> PAGE TEXT
What carries the argument

Back-to-back MOSFET switching topology with series and parallel capacitors that holds reflection-phase difference near 180 degrees by limiting nonlinear impedance drift.

If this is right

  • IRS arrays can be deployed in wireless power transfer without per-cell power limits below 1 W.
  • Binary phase control remains usable for beam steering even when each cell receives more than 1 W.
  • Switching-pattern reconfiguration produces controllable far-field reflection angles at high power.
  • The transmission-line model plus nonlinear SPICE co-simulation accurately predicts circuit behavior up to 1.25 W.

Where Pith is reading between the lines

These are editorial extensions of the paper, not claims the author makes directly.

  • The same capacitor-compensated topology could be scaled to other frequencies by retuning the lumped elements.
  • Hardware prototypes would be needed to check whether thermal effects or packaging parasitics alter the simulated stability.
  • Similar compensation might allow other nonlinear RF switches to serve in high-power IRS applications.
  • Integration into full WPT systems would require verifying that the reflected beam still delivers usable power to a target receiver.

Load-bearing premise

The added capacitors and back-to-back MOSFET arrangement will keep impedance variations small enough that the reflection phase difference stays close to 180 degrees when input power exceeds 1 W.

> WHAT TO DO
Use the page text on the MOSFET switching topology to answer these questions.
(a) Up to what power is the transmission-line model plus nonlinear SPICE co-simulation said to predict circuit behavior accurately?
(b) By what means could the capacitor-compensated topology be scaled to other frequencies?
(c) Under "Load-bearing premise", what value is the reflection phase difference said to stay close to?

> GIVEN DATA
Relaxed surfaces of SiTi15O32 (I-4m2)

Miller indices refer to the conventional cell with roughly a = 7.5 Å, c = 19.1 Å. A slab's termination, or an adsorbate's site, needn't be the most stable one. Unless it was free, the lattice is the bulk crystal's, which may come from another functional.

A (100) slab with H2O added as an adsorbate (2 H, 65 O, 2 Si and 30 Ti atoms), relaxed in r2SCAN+U with the first 36 atoms held:
99
Lattice="7.5281 0 0 0 19.1177 0 0 0 22.2568" pbc="T T F"
O 1.895 3.06 5.931
O 5.63 3.06 5.932
O 7.526 5.248 5.914
O 3.761 5.268 5.964
O 1.901 6.894 5.964
O 5.623 6.893 5.964
O 7.525 9.027 6.087
Ti 1.901 4.858 6.255
Ti 5.62 4.859 6.256
Ti 7.526 7.22 6.294
Ti 3.762 7.377 6.323
O 3.763 9.164 6.266
Ti 1.89 2.405 7.638
Ti 5.638 2.405 7.637
O 1.875 0.405 7.739
O 5.65 0.405 7.738
O 3.762 2.003 7.762
O 7.526 2.032 7.77
Ti 7.524 9.5 7.844
O 3.761 17.3 7.886
O 1.885 4.45 8.003
O 5.638 4.451 8.003
Si 3.76 9.548 7.96
O 1.953 9.796 8.019
O 5.569 9.797 8.019
O 3.761 11.323 7.971
O 7.525 11.435 7.953
O 1.921 13.595 8.006
O 5.6 13.596 8.005
O 7.526 17.369 7.986
O 7.525 7.479 8.072
O 3.761 7.692 8.138
Ti 3.762 19.106 8.12
Ti 7.527 0.062 8.206
Ti 1.888 11.801 8.331
Ti 5.636 11.802 8.332
Ti 3.761 16.706 9.62
O 1.904 2.666 9.683
O 5.62 2.666 9.683
Ti 1.882 14.277 9.705
Ti 5.64 14.278 9.704
O 7.525 14.746 9.731
O 1.882 16.292 9.728
O 5.64 16.292 9.728
Ti 7.525 16.721 9.685
O 3.761 9.362 9.758
O 3.761 14.71 9.768
O 7.526 9.137 9.948
O 3.762 18.729 9.882
Ti 1.844 4.768 10.025
Ti 5.68 4.768 10.025
O 7.526 5.108 9.955
O 3.762 5.184 9.991
O 1.872 6.727 10.037
O 5.651 6.727 10.036
O 7.526 18.926 9.975
Ti 3.762 7.144 10.061
Ti 7.526 7.302 10.136
O 1.847 12.277 10.066
O 5.676 12.278 10.066
Ti 1.876 2.288 11.414
Ti 5.648 2.288 11.414
Ti 3.762 9.61 11.527
O 7.525 17.292 11.631
O 1.811 0.236 11.746
O 5.713 0.236 11.746
O 1.841 4.053 11.747
O 5.682 4.053 11.747
O 3.761 17.004 11.699
Si 7.526 0.04 11.756
O 7.526 1.785 11.756
O 3.762 1.87 11.822
O 3.761 7.809 11.762
O 1.834 14.058 11.779
O 5.688 14.059 11.779
O 7.525 7.621 11.934
O 3.761 11.632 11.879
Ti 3.762 19.082 11.895
O 1.923 9.977 11.99
O 5.6 9.978 11.989
O 7.525 11.59 12.018
Ti 7.526 9.429 12.091
Ti 1.867 11.894 12.063
Ti 5.658 11.895 12.063
Ti 3.761 16.768 13.447
Ti 7.525 17.072 13.438
Ti 1.936 14.331 13.518
Ti 5.585 14.331 13.518
O 7.526 18.815 13.496
O 3.762 18.534 13.689
O 1.957 12.557 13.812
O 5.566 12.557 13.812
O 1.753 16.361 13.759
O 5.769 16.36 13.759
O 7.523 9.431 13.916
O 3.761 14.802 13.911
O 7.525 14.338 14.239
H 7.516 8.589 14.38
H 7.523 13.415 14.543

A (100) slab with H2O added as an adsorbate (2 H, 65 O, 2 Si and 30 Ti atoms), relaxed in r2SCAN+U with the first 36 atoms held:
99
Lattice="7.5281 0 0 0 19.1177 0 0 0 22.2568" pbc="T T F"
O 1.895 3.06 5.931
O 5.63 3.06 5.932
O 7.526 5.248 5.914
O 3.761 5.268 5.964
O 1.901 6.894 5.964
O 5.623 6.893 5.964
O 7.525 9.027 6.087
Ti 1.901 4.858 6.255
Ti 5.62 4.859 6.256
Ti 7.526 7.22 6.294
Ti 3.762 7.377 6.323
O 3.763 9.164 6.266
Ti 1.89 2.405 7.638
Ti 5.638 2.405 7.637
O 1.875 0.405 7.739
O 5.65 0.405 7.738
O 3.762 2.003 7.762
O 7.526 2.032 7.77
Ti 7.524 9.5 7.844
O 3.761 17.3 7.886
O 1.885 4.45 8.003
O 5.638 4.451 8.003
Si 3.76 9.548 7.96
O 1.953 9.796 8.019
O 5.569 9.797 8.019
O 3.761 11.323 7.971
O 7.525 11.435 7.953
O 1.921 13.595 8.006
O 5.6 13.596 8.005
O 7.526 17.369 7.986
O 7.525 7.479 8.072
O 3.761 7.692 8.138
Ti 3.762 19.106 8.12
Ti 7.527 0.062 8.206
Ti 1.888 11.801 8.331
Ti 5.636 11.802 8.332
Ti 3.761 16.713 9.627
O 1.89 2.673 9.688
O 5.633 2.674 9.688
Ti 1.886 14.282 9.705
Ti 5.635 14.28 9.706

> REPLY TO THE EXERCISE
(a) Up to 1.25 W.
(b) By retuning the lumped elements.
(c) 180 degrees.